What I did in Week 15
This week I will use an ESP32 to power an electronic device via a mobile application that connects via Bluetooth. The electronic device I will use is a speaker.
- Grupal: compare as many tool options as possible
- Individual: write an application that interfaces a user with an input &/or output device that you made
Group page
Group page linkProcess
Phase 1 ·
For my assignment this week, I will first establish what I want my application to have. The goal is to turn on a speaker from a button on my mobile phone's application via Bluetooth.
Phase 2 ·
To achieve my goal I will use APP Inventor, which is a website that allows me to design and program mobile applications for different screen sizes.
Phase 3 ·
This online software allows me to add various things to my application such as buttons, images, text, and graphics.
Phase 4 ·
Creating my mobile application is very simple; I simply drag the spaces, buttons, or text where I want to place them, and I can change colors, text type, and other things depending on how I want my application to look.
Phase 5 ·
For the mobile app programming portion, App Inventor uses block-based programming where we select the available buttons and the actions we want them to perform. In this case, I have blocks to connect to Bluetooth and to turn on the lights.
Phase 6 ·
Once the mobile application interface is finished, the code for the esp32 is created, which will use Bluetooth, where we program the speaker to sound for 3 seconds when it receives the signal from the cell phone.
Phase 7 ·
Once the mobile application interface is finished, the code for the esp32 is created, which will use Bluetooth, where we program the speaker to sound for 3 seconds when it receives the signal from the cell phone.
Process 2
I've made another interface, but this time I used a more compact version of the board I made during the electronics production week. You can see the complete process for making the microcontroller with an Attiny412 by checking that week's documentation.
Phase 1 ·
As I said before, I will use an attiny412 to control a small motor and a light that simulate the outputs of my final project, so my board will be as compact as I can make it.
Phase 2 ·
The PCB design of my board is made in such a way that I can solder the electronic components more easily; this time I made thicker electrical traces.
Phase 3 ·
In generating the g-code for manufacturing the board, I only used a 0.4 mm milling cutter because the holes made with the other milling cutters were too large for soldering the electronic components.
Phase 4 ·
Here we can see the result of my board with the ATtiny412
Phase 5 ·
The code to upload to my board is that it receives instructions via serial port which turn on a light, a motor, and turn off the system; for this I will use ports PA1 and PA2 of the Attiny412.
Phase 6 ·
After uploading the code to the board, the connections should only be GND and PA6 (TX) to the Arduino's RX pin, and PA7 (RX) to the Arduino's TX pin.
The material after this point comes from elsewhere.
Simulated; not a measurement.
{"formula": "FeN", "space_group": "F-43m", "property": "vacancy", "of": {"defect": "Fe vacancy", "charge": 0}, "method": {"name": "r²SCAN supercell, relaxed in a fixed cell", "program": "dft", "known_error": "In 25 pure metals the vacancy's energy was 0.3 eV from the measured one on average and up to 1.1 eV off, and five vacancies other than O's in compounds with a gap were 0.2 to 1.1 eV too low; no alloy or metallic compound was checked, and of magnetic compounds only two oxides, whose O vacancies were 0.3 and 0.9 eV too high."}, "notes": ["It is in an antiferromagnetic supercell of 96 atoms that repeats every 10.4 Å.", "In the compound the chemical potential of Fe is at most its element's, and wherever it is lower, the vacancy costs less by as much.", "This functional tends to spread holes that may really be localised, with a distortion and a deep level, and no starting structure was made to localise a single one.", "Only the neutral defect was calculated, though in a crystal with a gap a charged one may cost less.", "The remaining notes are on the crystal's structure and ground state.", "r²SCAN can choose the wrong magnetic order, or give one to a crystal that really has none."], "caution": "Some of these results are doubtful; see the notes after them.", "structure": {"cell": {"a": 4.441}, "sites": [["Fe", "4a", 0, 0, 0], ["N", "4c", 0.25, 0.25, 0.25]], "relaxed_in": "r²SCAN", "starting_structure": "a measured one from the Crystallography Open Database"}, "values": {"formation_energy_with_its_atom_put_in_its_element_eV": 4.12, "the_same_with_no_atom_moved_eV": 5.2, "element_as": "ferromagnetic bcc Fe (space group Im-3m)", "change_of_net_moment_muB": null}, "ground_state": {"method": "r²SCAN", "program": "dft", "energy_above_hull_meV_per_atom": 0, "magnetic_order": "antiferromagnetic"}, "notes_on_the_results": {"notes": ["Relaxing moves the nearest atoms: 4 N by 0.22 Å outwards.", "It has a net moment of 3.03 μB. This cell's electrons don't divide between the spins in whole numbers, as a lone defect's would, so its moment is unsure. The crystal's gap in r²SCAN is 0.13 eV, and the vacancy leaves 3.0 holes in the valence band or near it. Electrons or holes crowd the band of so small a cell, and an estimate of that, 0.22 eV, has been taken off the energy. Even so, the vacancy's energy can lie 0.5 eV from a lone one's.", "A learned potential (PET-OMat) gave DFT its first guess, and found no other low minimum by pushing the atoms around this vacancy. Three further starting structures for DFT had a new bond between two of the vacancy's anions, or one anion moved into the empty site. Those gave no clearly lower form. Also relaxed: the same site from a starting structure with bonded anions, 1.45 eV higher (its largest move is N's 1.25 Å and its shortest new contact is N–N at 1.26 Å); the same site from a starting structure with an anion in the empty site, 1.45 eV higher (its largest move is N's 2.01 Å and its shortest new contact is N–N at 1.34 Å); the same site from a starting structure with bonded anions, 1.63 eV higher (its largest move is N's 1.04 Å and its shortest new contact is N–N at 1.26 Å).", "The remaining notes are on the crystal's structure and ground state.", "Its volume ends 10% larger than in the measured structure from which it began, which is beyond the usual error.", "In its magnetic order, a distortion strains the crystal by up to 0.3%, which is averaged out in the structure that is given.", "Calculated moments can open a gap as narrow as this crystal's in one that is really a metal, as r²SCAN's do in TaSe₂, though a real gap may also be wider."]}, "run_times": {"this_property": ["The learned potential PET-OMat, relaxations of a supercell with a vacancy (95 atoms, 1 defect position): 42 s on 16 vCPUs (AMD EPYC).", "r²SCAN relaxation in a fixed cell, 5 runs (18 k-points, spin-polarised): from 3.7 min (95 atoms, 5 steps) to 16 min (95 atoms, 13 steps) on 16 vCPUs (Intel Xeon), summing to 47 min.", "r²SCAN single point, 6 runs (95 atoms, spin-polarised): from 2.8 min (18 k-points) to 5.8 min (48 k-points) on 16 vCPUs (Intel Xeon), summing to 24 min.", "r²SCAN single point, 2 runs (8 atoms, spin-polarised): 28 s (216 k-points) and 46 s (576 k-points) on 4 vCPUs (Intel Xeon).", "Together these used 19 vCPU-hours.", "Its runs, timed or not, include those on the perfect crystal, but not any shared ones behind its element's energy."]}}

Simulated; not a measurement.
{"subject": "A step of wet etching: the Si–N bond of Si(NH₂)₂F–NHSiH₃, attacked in water by H₃PO₄, with 1 further water molecule", "context": "The cluster is a free molecule that stands for one site of silicon nitride, with no lattice to hold it. The etchant is met in hot phosphoric acid. Clusters and etchants are crossed systematically, so this needn't be a workable etch, and one step's rate isn't a film's etch rate.", "cluster_smiles": "N[Si:1](N)(F)[NH:2][SiH3]", "etchant_smiles": "[OH:3]P(O)(O)=O", "numbered_atoms": "1 is the centre, 2 leaves it, and 3 or an atom like it attacks. Protons on N, O, S and halogens are free to move, so the names are of the starting forms.", "total_charge": 0, "method": {"search": "A learned potential (OrbMol-v2), with a correction for the solvent that we fitted to DFT, searched at random for the complexes, intermediates and saddles, with protons passing directly or by way of the other molecules. It kept only paths on which the named etchant breaks the named bond, though a water may bind the centre too, and which leave the cluster's other bonds whole. So an attack by another of the molecules, on another bond or on a capping group may be faster. Most of that search ran on a quicker network that we taught to copy the potential, which then refined the lowest. All structures are closed shells, so no path by way of radicals, or of the solid's own electrons and holes, was searched.", "structures_and_vibrations": "B3LYP-D4 in PySCF, in a C-PCM continuum of water with SMD's radii (but at least 2 Å for metals), then converged the lowest candidates, followed each saddle downhill to both its ends by relaxations in short steps, and gave the vibrations, by differences of its forces. Its basis is def2-SVP on H to F, and def2-TZVP on heavier atoms without the main groups' f functions, with diffuse functions on N, chalcogens and halogens. Every structure, vibration and energy here is from DFT or beyond. B3LYP-D4 can misjudge two unlike saddles by 30 kJ/mol against ωB97M-V, so one that it passed over may be lower in that method.", "energies": "Final energies are single points by PySCF, in the def2-TZVPD basis with density fitting, in SMD's continuum of water at 25 °C, with SMD18's radii for Br and I and at least 2 Å for each metal. Elements past Kr have def2's scalar-relativistic core potentials, and there is no other relativity, no spin–orbit coupling and no counterpoise correction. The second continuum is C-PCM, with 1.2 times the van der Waals radii (1.32 Å for H, and at least 2.4 Å for metals) and no surface tensions. The values in a vacuum are on the same structures. There most ions with two or more negative charges don't bind their last electrons, which only the basis holds in. CCSD(T) is a composite estimate of its basis limit in a vacuum, with ωB97M-V's solvation energy added: Hartree–Fock in quadruple zeta, MP2's correlation extrapolated from triple and quadruple zeta (both by PySCF), and Psi4's DLPNO-CCSD(T) less its local MP2 in triple zeta, with its normal cut-offs, but for a tight one on pairs and looser ones on triples. The bases are jun-cc-pV(n+d)Z for H, B to F and Al to Cl, cc-pwCVnZ for the d block, and aug-cc-pwCVnZ less its highest diffuse shell for the heavier p block, with core potentials from Cu on. The d block's outer cores and the heavier p block's d shells are correlated, and other cores are frozen. On 14 small reactions of ours, the local approximation was 0.014 eV (0.6% of their mean size) from canonical CCSD(T) on average, and at most 0.04 eV (3%), and bound every complex a little too weakly.", "charges_and_bond_orders": "Charges, Wiberg's bond orders (both in intrinsic atomic orbitals) and frontier levels are ωB97M-V's in SMD. Atoms are numbered by their lines in that point's own structure, and angles are in degrees.", "free_energies": "A free energy adds to each method's energy the zero-point and thermal terms of a rigid rotor and harmonic oscillator, with Grimme's free-rotor entropy for soft modes, at 1 mol/L. Each state is the lowest arrangement that was found for it, with no symmetry number or entropy of conformers, so values are for one bond. Changes of conformer and of hydrogen bonds, the moves of protons away from an intermediate's centre or within the reactants' and products' complexes, and a metal's uptake of water are all taken to be fast.", "barriers_and_rates": "The barrier is the largest rise in free energy along the path, from the separate reactants, their complex, or any intermediate that is reached before that rise's top. B3LYP-D4, with estimated thermal terms, judges which minima off the path are so reached, and in a few cases in 1,000 a near tie there changes the barrier by 10 to 40 kJ/mol. Rates are Eyring's, with no tunnelling or recrossing. The continuum is that of pure water at 25 °C at every temperature, which is a rough stand-in for a hot or concentrated bath, and its own entropy is counted in the energy. Bringing molecules together costs a gas's entropy here, so a barrier from the separate reactants probably grows too fast with temperature, by roughly 15 kJ/mol in 100 K, and these rates give no reliable activation energy."}, "known_errors": "These calculations missed their check against measurements, in every method. On 31 measured rates of molecules in water, ωB97M-V's barriers are 14 kJ/mol (18%) off on average, which is over a hundredfold in rate. It orders 50 of 53 clearly different pairs of molecules' rates rightly, but its differences are about as far off as the measured ones are large. Against 19 etch rates of Si, Ge and their compounds, each taken as one site's barrier, it's 29 kJ/mol (31%) off, and orders only 16 of 21 clear pairs rightly, so it doesn't predict selectivities. Its 22 activation energies are 30 kJ/mol (51%) too low on average. No molecule tested an oxidation, fluoride's attack on Si, or any bond of Si or Ge but Si–O, and nothing tested HfO₂, ZrO₂, a low-k film or any III–V compound but AlN. For Si–N bonds, ωB97M-V's barriers are 38 kJ/mol (40%) too low on average against six etch rates of silicon nitride, and they wrongly make it faster than silica in dilute HF. In our own tests, three new searches in place of the one, with a slightly earlier way of choosing the path, moved 102 barriers by 4 kJ/mol (6%) on average, 13 of them by over 10, and by at most 26. Converging and vibrating the structures again in a triple-zeta basis on every atom moved 21 smaller cases' barriers by 1.2 kJ/mol (1.4%) on average, and by at most 4. The forces leave out the grid's response. Adding it, on a finer grid, moved 34 structures' free energies by 0.3 kJ/mol on average (0.4% of a typical barrier), and by at most 3.", "separate_reactants": {"about": "The zero of every level is the cluster alone at 1 mol/L, and the etchant together with its waters at 1 mol/L, each in the continuum.", "cluster": {"centre": "Si2", "centre's_charge": 1.85, "centre's_neighbours": [{"atoms": "Si2–N5", "group": "NH(Si), which leaves", "length_ang": 1.715, "bond_order": 0.76, "charge": -1.21, "hydrogen_bonds_accepted": 0}, {"atoms": "Si2–N1", "group": "NH₂", "length_ang": 1.704, "bond_order": 0.82, "charge": -1.06, "hydrogen_bonds_accepted": 0, "angle_from_the_leaving_atom": 121}, {"atoms": "Si2–N3", "group": "NH₂", "length_ang": 1.691, "bond_order": 0.86, "charge": -1.05, "hydrogen_bonds_accepted": 0, "angle_from_the_leaving_atom": 106}, {"atoms": "Si2–F4", "group": "F", "length_ang": 1.635, "bond_order": 0.59, "charge": -0.6, "hydrogen_bonds_accepted": 0, "angle_from_the_leaving_atom": 104}], "highest_filled_eV": -9.524, "lowest_empty_eV":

This ensures serial communication. It's also important to create a jumper on the Arduino between GND and RST to prevent its chip from functioning.
Phase 7 ·
I created the graphical interface using Python. It's a bit more complicated than App Inventor, but you can make much more complex projects with it. In the code, I added serial communication, buttons with various colors, and boxes. These signals will be sent to my board via the Arduino Nano. I'm using the Arduino Nano as a USB-to-TLL converter.
Phase 8 ·
This is how my application turned out, which I will use from my computer.
Phase 9 ·
This is how my application works with my board
Conclusions
With this exercise, I learned to use App Inventor, which is a very useful and easy-to-use software for
creating mobile applications, especially when you want to control electronic devices.
The ESP32 board also allows us to connect via Bluetooth, which makes everything easier.
Creating an interface from Python is more complex, but it's useful for more complex projects.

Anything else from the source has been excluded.